Human Rights Watch researchers say that they aren't sure how many people are languishing in prisons without access to lawyers or to trial--because the Bush gang won't release any names. "The total number of persons detained in connection with the September 11 investigation may never be known," says the report. "The withholding of the identities of those charged with immigration violations in the context of the September 11 investigation--called 'special interest' cases in government documents--makes it impossible to check the accuracy of the numbers released by the Department of Justice, but there are indications that more people have been arrested than the government has recognized."

The report also details cases in which random encounters with police or even just neighbors' suspicions--based on no more than national origin and religion--led to people being interrogated about possible links to terrorism.

Meanwhile, the Justice Department flouted normal procedures to keep noncitizens in Immigration and Naturalization Service custody--on the off chance that they might be connected to terrorism. In other words, if you're an immigrant, you're guilty until proven innocent as far as John Ashcroft is concerned.

So many people have been detained, in fact, that according to a recent article in the Village Voice, some prisons are experiencing a boom in cash flow--as the federal government pays them to warehouse detainees in criminal facilities.
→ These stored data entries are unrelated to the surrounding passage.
r2SCAN+rVV10 gives the (110) surface of AgZnGaTe3 (space group I-42d) (against: TiO2) an ionization energy (IE) calculated with a semilocal XC functional of 5.21 eV and a semilocal electron affinity χ = E_vac − EC of 4.29 eV.
r2SCAN meta-GGA gives the (0001) surface of Sn(SeO4)2 (space group P-3) (against: water) an ionization energy (IE) calculated with a semilocal XC functional of 9.60 eV and a semilocal electron affinity χ = E_vac − EC of 6.77 eV.
r2SCAN+rVV10 predicts that the (110) surface of ordered CdTe0.75Se0.25 (space group I-42m) has an ionization energy (IE) calculated with a semilocal XC functional of 5.63 eV and a semilocal electron affinity χ = E_vac − EC of 4.56 eV.
r2SCAN meta-GGA predicts that the (001) surface of CaY2O4 (space group Pnma) (against: GaN) has an ionization energy (IE) calculated with a semilocal XC functional of 6.08 eV and a semilocal electron affinity χ = E_vac − EC of 1.82 eV.
r2SCAN+rVV10 predicts that the (010) surface of BiScO4 (space group Cmmm) (against: water) has an ionization energy (IE) calculated with a semilocal XC functional of 7.77 eV and a semilocal electron affinity χ = E_vac − EC of 7.00 eV.
r2SCAN+rVV10 predicts that the (110) surface of BeTe (space group F-43m) (atoms: as cut, against: water) has an ionization energy (IE) calculated with a semilocal XC functional of 4.95 eV and a semilocal electron affinity χ = E_vac − EC of 2.79 eV.
r2SCAN+rVV10 gives the (10-10) surface of Mg3MoO6 (space group R3) (against: water) an ionization energy (IE) calculated with a semilocal XC functional of 6.03 eV and a semilocal electron affinity χ = E_vac − EC of 3.22 eV.
r2SCAN+rVV10 gives the (10-14) surface of LiScS2 (space group R-3m) (against: Si) an ionization energy (IE) calculated with a semilocal XC functional of 5.68 eV and a semilocal electron affinity χ = E_vac − EC of 3.86 eV.
r2SCAN+rVV10 gives the (001) surface of pyroxene-type BiGaO3 an ionization energy (IE) calculated with a semilocal XC functional of 6.60 eV and a semilocal electron affinity χ = E_vac − EC of 4.26 eV.
r2SCAN+rVV10 gives the (010) surface of orthorhombic BaTiO3 an ionization energy (IE) calculated with a semilocal XC functional of 6.29 eV and a semilocal electron affinity χ = E_vac − EC of 3.72 eV. Experimentally, BaTiO3 (P4mm) has an electron affinity of 3.82 eV.
r2SCAN meta-GGA gives the (100) surface of Ca6TiO8 (space group Fm-3m) (remark: from the mean of two faces 0.4 eV apart) an ionization energy (IE) calculated with a semilocal XC functional of 4.89 eV and a semilocal electron affinity χ = E_vac − EC of 0.91 eV.
r2SCAN meta-GGA gives the (100) surface of Y3Si6N11 (space group P4bm) an ionization energy (IE) calculated with a semilocal XC functional of 5.21 eV and a semilocal electron affinity χ = E_vac − EC of 1.68 eV.
r2SCAN+U+rVV10 gives the (1-11) surface of BiNiO(AsO4) (space group P-1) an ionization energy (IE) calculated with a semilocal XC functional of 7.16 eV and a semilocal electron affinity χ = E_vac − EC of 3.62 eV.
r2SCAN+rVV10 gives the (100) surface of BaSrZnP2 (space group Cmc21) an ionization energy (IE) calculated with a semilocal XC functional of 3.44 eV and a semilocal electron affinity χ = E_vac − EC of 2.53 eV.
r2SCAN+rVV10 predicts that the (11-20) surface of CaZn2As2 (space group P-3m1) (atoms: as cut) has an ionization energy (IE) calculated with a semilocal XC functional of 3.94 eV and a semilocal electron affinity χ = E_vac − EC of 2.99 eV.
r2SCAN+rVV10 gives the (010) surface of CdInPS (space group Pmn21) an ionization energy (IE) calculated with a semilocal XC functional of 5.51 eV and a semilocal electron affinity χ = E_vac − EC of 4.38 eV.
r2SCAN+rVV10 predicts that the (110) surface of MgNbO4 (space group P-1) has an ionization energy (IE) calculated with a semilocal XC functional of 6.43 eV and a semilocal electron affinity χ = E_vac − EC of 2.94 eV.
r2SCAN+rVV10 gives the (0001) surface of rhombohedral Bi2Te3 (space group R-3m) an ionization energy (IE) calculated with a semilocal XC functional of 5.20 eV and a semilocal electron affinity χ = E_vac − EC of 4.50 eV. Measurements on Bi2Te3 (R-3m) find an ionisation energy of 5.3 eV (photoemission threshold) and an electron affinity of 5.2 eV.
r2SCAN meta-GGA predicts that the (100) surface of MgAl2O4 spinel (against: GaN) has an ionization energy (IE) calculated with a semilocal XC functional of 6.73 eV and a semilocal electron affinity χ = E_vac − EC of 0.53 eV.
r2SCAN+rVV10 predicts that the (10-110) surface of ordered MgSe0.8S0.2 (space group R-3m) has an ionization energy (IE) calculated with a semilocal XC functional of 5.22 eV and a semilocal electron affinity χ = E_vac − EC of 2.71 eV.
r2SCAN+rVV10 gives the (110) surface of Cu2CdSnTe3S (space group Cm) an ionization energy (IE) calculated with a semilocal XC functional of 4.82 eV and a semilocal electron affinity χ = E_vac − EC of 4.49 eV.
r2SCAN meta-GGA predicts that the (0001) surface of BaSb2O6 (space group P-31m) (remark: about 2.7 eV more on a face of like energy) has an ionization energy (IE) calculated with a semilocal XC functional of 4.85 eV and a semilocal electron affinity χ = E_vac − EC of 1.07 eV.
r2SCAN+rVV10 gives the (100) surface of KNdCdTe3 (space group Cmcm) (atoms: as cut, against: water) (remark: a learned potential puts a cut that couldn't be used 0.06 J/m² lower; 4f levels left out) an ionization energy (IE) calculated with a semilocal XC functional of 4.43 eV and a semilocal electron affinity χ = E_vac − EC of 2.90 eV.
r2SCAN+rVV10 predicts that the (010) surface of TbSeBr (space group Pmmn) (remark: 4f levels left out) has an ionization energy (IE) calculated with a semilocal XC functional of 6.24 eV and a semilocal electron affinity χ = E_vac − EC of 3.56 eV.
r2SCAN+rVV10 predicts that the (010) surface of CdGa4Sb4Se (space group Imm2) has an ionization energy (IE) calculated with a semilocal XC functional of 4.63 eV and a semilocal electron affinity χ = E_vac − EC of 3.99 eV.
r2SCAN+rVV10 gives the (310) surface of CuCdAlTe3 (space group C2221) (against: InP) an ionization energy (IE) calculated with a semilocal XC functional of 5.04 eV and a semilocal electron affinity χ = E_vac − EC of 3.66 eV.
r2SCAN+rVV10 gives the (11-20) surface of lithium niobite (LiNbO2) (atoms: as cut, against: water) an ionization energy (IE) calculated with a semilocal XC functional of 3.42 eV and a semilocal electron affinity χ = E_vac − EC of 1.57 eV.
r2SCAN meta-GGA gives the (11-1) surface of Ga2Si2O7 (space group C2/c) an ionization energy (IE) calculated with a semilocal XC functional of 8.41 eV and a semilocal electron affinity χ = E_vac − EC of 3.69 eV.
r2SCAN+rVV10 gives the (001) surface of Ga2MoO6 (space group P42/mnm) an ionization energy (IE) calculated with a semilocal XC functional of 5.69 eV and a semilocal electron affinity χ = E_vac − EC of 4.70 eV.
r2SCAN meta-GGA predicts that the (101) surface of BiTaO4 (space group Pnna) has an ionization energy (IE) calculated with a semilocal XC functional of 6.01 eV and a semilocal electron affinity χ = E_vac − EC of 2.47 eV.
r2SCAN+rVV10 predicts that the (100) surface of BaNbO2N (space group P4/mmm) (atoms: as cut) has an ionization energy (IE) calculated with a semilocal XC functional of 2.63 eV and a semilocal electron affinity χ = E_vac − EC of 2.42 eV.
r2SCAN+rVV10 gives the (010) surface of CsYCdSe3 (space group Cmcm) an ionization energy (IE) calculated with a semilocal XC functional of 3.30 eV and a semilocal electron affinity χ = E_vac − EC of 0.64 eV.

1. Cs2RbNbOF5 (I4mm): DFT (PBEsol) (remark: without LO-TO splitting) highest optical phonon frequency at Γ 835 cm-1
2. Ta2NbRu3 (P4/mmm): DFT (r2SCAN) volume per atom 15.9 Å³/atom
3. PdGaAl (I4mm): DFT (r2SCAN) volume per atom 15.0 Å³/atom
4. CuZrP2 (P4/nmm), gold dopant on a copper site, 1-in-8 replacement: DFT (PBEsol) density of states N(E) averaged over approximately E_F ± 0.4 eV 0.294 states/eV per atom
5. Ta2NbMo5 (I4/mmm): DFT (r2SCAN) density of states N(E) averaged over approximately E_F ± 0.4 eV 0.544 states/eV per atom
6. La2Rh3Zn (R-3m), indium dopant on a zinc site, 1-in-4 replacement: DFT (r2SCAN) a-axis lattice constant 5.766 angstrom, cell parameter along the c axis 12.07 angstrom, average nearest-neighbor distance at the 6-coordinate dopant site 2.680 angstrom, relative variation of the volume per atom 2.159 %
7. Sc3BiTe2 (I4/mmm): r2SCAN+D3(BJ)-ATM density of states N(E) averaged over approximately E_F ± 0.2 eV 0.623 states/eV per atom
8. LiLaAg2P2 (P-3m1), (10-10) surface plane, film thickness 11.1 Å: DFT (r2SCAN) (remark: doubtful: it includes the strain energy of another functional's geometry) specific surface energy 1.21 J m-2
9. TiTaMoAl (P4mm), (110) surface, 11.5 Å film: DFT (r2SCAN) density of states N(E) averaged over approximately E_F ± 0.2 eV 0.707 states/eV per atom
10. Rh4Pt5Zn (P4/mmm), (101) surface plane, film thickness 8.1 Å: DFT (PBEsol) average nearest-neighbor distance 2.606 angstrom, distance between the top and bottom atomic planes of the slab 7.259 angstrom, smallest interatomic separation 2.535 angstrom
11. Zn3V2O8 (Cmce), hydrogen dopant on an oxygen site (4-fold site), 1-in-16 replacement: DFT (LDA) total spin moment m_s of the cell 1 μB, largest local magnetic moment (spin contribution) 0.579 μB
12. CeCuOTe (P4/nmm), (100) surface plane, film thickness 4.0 Å: HSEsol total magnetic moment per atom 0.25 μB/atom
13. YPtGa4 (Cmcm), (110) surface plane, film thickness 12.2 Å: GAM (remark: doubtful: it includes the strain energy of another functional's geometry) specific surface energy 1.07 J m-2
14. In3Ga2Sb5 (I-4m2), (100) surface plane, film thickness 6.7 Å: optPBE-vdW valence band maximum below the vacuum level 4.67 eV
15. PbCd2SeTe2 (Cm), (010) surface plane, film thickness 9.0 Å: hybrid DFT (HSE06) average nearest-neighbor distance 2.753 angstrom, distance between the top and bottom atomic planes of the slab 7.236 angstrom, smallest interatomic separation 2.597 angstrom
16. CuHgF5 (P-1), neutral mercury-on-copper antisite defect, 28-atom cell, chemical potentials of the pure elements: hybrid DFT (HSE06) (remark: doubtful: it includes the strain energy of another functional's geometry) formation enthalpy 2.68 eV
17. NiAu4 (I4/m), (100) surface plane, film thickness 9.5 Å: AM05 work function φ 5.03 eV
18. BaPt4Al4 (I4/m), (001) surface plane, film thickness 9.2 Å: DFT (r2SCAN) average nearest-neighbor distance 2.543 angstrom, distance between the top and bottom atomic planes of the slab 6.973 angstrom, smallest interatomic separation 2.412 angstrom
19. zinc-blende AlN, silver dopant on an aluminum site, 1-in-27 replacement: hybrid DFT (HSE06) (remark: doubtful: it includes the strain energy of another functional's geometry) substitution energy E_sub 8.60 eV
20. TaNb2VS10 (Pm): PET-MAD-S 1.6+D3(BJ) (machine-learned potential) (remark: doubtful: the cell and its end members may not have kept one structure) energy relative to the composition-weighted average of Nb3VS10 and Ta3VS10 in their Pm forms 1.012 meV atom⁻¹
21. Ti15Te10Br2 (Cm), closely spaced dopants: DFT (LDA) (remark: doubtful: it includes the strain energy of another functional's geometry) E_int of the pair (< 0 for attraction) -0.016 eV
22. Rh2WO6 (P4_2/mnm), chromium dopant on a tungsten site, 1-in-4 replacement: DFT (r2SCAN) substitution energy E_sub 1.58 eV
23. Sn2Ge5 (P-1), antimony dopant on a germanium site (site 2 of 5), 1-in-20 replacement: DFT (r2SCAN) density of states N(E) averaged over approximately E_F ± 0.4 eV 0.161 states/eV per atom
24. Nb3Au (P4/mmm), (110) surface plane, film thickness 11.9 Å: v2-sregTM work function φ 4.52 eV
25. Zr6MnIn2 (P-62m), neutral Zr vacancy (14-fold site), 27-atom cell, from the pure elements: MACE-MPA-0 (machine-learned potential) formation enthalpy 2.70 eV
26. Sc2Ga3Al3N8 (Pm), neutral aluminum-on-gallium antisite defect (site 1 of 3), 32-atom cell, chemical potentials of the pure elements: hybrid DFT (HSE06) (remark: doubtful: it includes the strain energy of another functional's geometry) formation enthalpy -1.78 eV
27. YScIn2N4 (I-4m2), (100) surface plane, film thickness 7.1 Å: DFT (PBEsol) conduction band minimum below the vacuum level 3.21 eV
28. NiZrP2 (P4/nmm), (100) surface plane, film thickness 7.2 Å: DFT (r2SCAN) work function φ 4.58 eV
29. TiCu2 (P63/mmc): BEEF-vdW density of states N(E) averaged over approximately E_F ± 0.4 eV 0.944 states/eV per atom, DOS spin polarization near E_F 26.16 %, largest local magnetic moment (spin contribution) 1.048 μB
30. Mg2OS (Pmmn), neutral hydrogen at an interstitial site, 32-atom cell, chemical potentials of the pure elements: PET-OMat-S+D3(BJ) (machine-learned potential) formation enthalpy 2.24 eV
31. Sn5Ge4Si (Cm), neutral silicon-on-tin antisite defect (site 4 of 5), 30-atom cell, chemical potentials of the pure elements: r2SCAN+SOC (remark: doubtful: it includes the strain energy of another functional's geometry) formation enthalpy 0.31 eV
32. PdAu2Cu2Zn2 (C2/m): vdW-DF3-opt2 (remark: doubtful: it includes the strain energy of another functional's geometry) formation energy from the elements -0.19 eV per atom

Li7ZnSi4 (R3m), close pair / SevenNet-l3i5 (machine-learned potential) / E_int of the pair (< 0 for attraction) 0.066 eV
In7SnSb6As2 (Cm), far pair / r2SCAN meta-GGA (remark: doubtful: it includes the strain energy of another functional's geometry) / E_int of the pair (< 0 for attraction) 0.460 eV
CoRu7Ge4Si4 (P1), far pair / PBE+rVV10L (remark: doubtful: it includes the strain energy of another functional's geometry) / E_int of the pair (< 0 for attraction) -0.052 eV
Ag8Br2SI5 (Cm), close pair / PET-OMat-S (machine-learned potential) / E_int of the pair (< 0 for attraction) 0.297 eV
Al6InGeP6As2 (P1), middle pair / CHGNet 0.3.0 (machine-learned potential) / E_int of the pair (< 0 for attraction) 0.005 eV
GaSi5N8 (Pm), close pair / GGA-PBE / E_int of the pair (< 0 for attraction) 0.545 eV
Te8I (P1), close pair / PET-OMat-S+D3(BJ) (machine-learned potential) (remark: doubtful: it relaxed to a cell whose proportions differ from the given one's by over 8%) / E_int of the pair (< 0 for attraction) -0.096 eV
Nb2Sn2S5ClSe2 (Cm), far pair / PET-MAD-S 1.6 (machine-learned potential) (remark: doubtful: it includes the strain energy of another functional's geometry) / E_int of the pair (< 0 for attraction) 1.007 eV
Si6ON7 (Pm), far pair / GGA-PBE (remark: doubtful: it includes the strain energy of another functional's geometry) / E_int of the pair (< 0 for attraction) -1.292 eV
Sc8Al7Au (Fd-3m), far pair / GGA-PBE (remark: doubtful) / E_int of the pair (< 0 for attraction) 0.094 eV
Si7Sb (R3m), close pair / DFT-LDA (remark: doubtful) / E_int of the pair (< 0 for attraction) 0.276 eV
Zn16Ga2Se3S6Te9 (Cm), far pair / GGA-PBEsol (remark: doubtful) / E_int of the pair (< 0 for attraction) -0.494 eV
GeAs5Te9 (P1), close pair / DFT-LDA (remark: doubtful: it includes the strain energy of another functional's geometry) / E_int of the pair (< 0 for attraction) -0.056 eV
Hf2Sn6PS15 (C2/m), middle pair / AM05 (remark: doubtful: it includes the strain energy of another functional's geometry) / E_int of the pair (< 0 for attraction) -0.070 eV
MoWHO5 (Cm), close pair / GGA-PBE / E_int of the pair (< 0 for attraction) 0.139 eV
Ge2AlSi13 (P1), middle pair / GGA-PBEsol / E_int of the pair (< 0 for attraction) -0.007 eV
Si7P (R-3m), close pair / GGA-PBEsol (remark: doubtful) / E_int of the pair (< 0 for attraction) 0.191 eV
Sn3Si15Ge16Sb2 (R3m), far pair / GGA-PBEsol (remark: doubtful: it includes the strain energy of another functional's geometry) / E_int of the pair (< 0 for attraction) -0.166 eV
Si4O7N (P1), middle pair / PBE+D3(BJ) (remark: doubtful: it includes the strain energy of another functional's geometry) / E_int of the pair (< 0 for attraction) -0.055 eV
GeSn3PO7 (P1), close pair / PET-OMat-S+D3(BJ) (machine-learned potential) / E_int of the pair (< 0 for attraction) -2.154 eV
Cd3Ag2Hg10Te15 (P1), far pair / GGA-PBEsol (remark: doubtful) / E_int of the pair (< 0 for attraction) 0.070 eV
B9GeAl2Sb12 (Cm), close pair / MACE-MPA-0 (machine-learned potential) / E_int of the pair (< 0 for attraction) -0.197 eV
Na4Li2MnBrCl7 (P42/mmc), middle pair / SevenNet-l3i5 (machine-learned potential) / E_int of the pair (< 0 for attraction) -0.008 eV
BiSi15 (P1), middle pair / r2SCAN meta-GGA (remark: doubtful: the reference from which the result counts may be unsound) / E_int of the pair (< 0 for attraction) 0.305 eV
HfNb8N9 (I41md), far pair / SCAN (remark: doubtful: it includes the strain energy of another functional's geometry) / E_int of the pair (< 0 for attraction) 0.043 eV
AlGe10Si (P1), close pair / GFN1-xTB (tight binding) / E_int of the pair (< 0 for attraction) 0.240 eV
Na8CdSb3 (Cm), middle pair / GGA-PBEsol (remark: doubtful) / E_int of the pair (< 0 for attraction) -0.112 eV
Ge15P (Fmm2), middle pair / GGA-PBEsol (remark: doubtful) / E_int of the pair (< 0 for attraction) -0.033 eV
Mg3Ni18Pt2B6 (Fmm2), middle pair / r2SCAN meta-GGA / E_int of the pair (< 0 for attraction) -0.082 eV
Sn9Se16Cl2 (C2/m), middle pair / PBE+D3(BJ) (remark: doubtful: it relaxed to a cell whose proportions differ from the given one's by over 8%) / E_int of the pair (< 0 for attraction) -0.060 eV
Ca6Cu3Al19Sn2 (P1), close pair / r2SCAN meta-GGA (remark: doubtful: it includes the strain energy of another functional's geometry) / E_int of the pair (< 0 for attraction) 0.541 eV
As15Te (Cm), far pair / PBEsol+D3(BJ) (remark: doubtful: it includes the strain energy of another functional's geometry) / E_int of the pair (< 0 for attraction) -0.118 eV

The abuse of detainees at the whim of the government is sickening--and shows the lengths that Ashcroft and his cronies will go to in order to carry out their war on our rights. "An immigration violation should not give the government license to rip up the rule book," said Jamie Fellner, director of Human Rights Watch's U.S. Program. "By restricting judicial oversight and blocking public scrutiny, the government has exercised virtually unchecked power over those it has detained."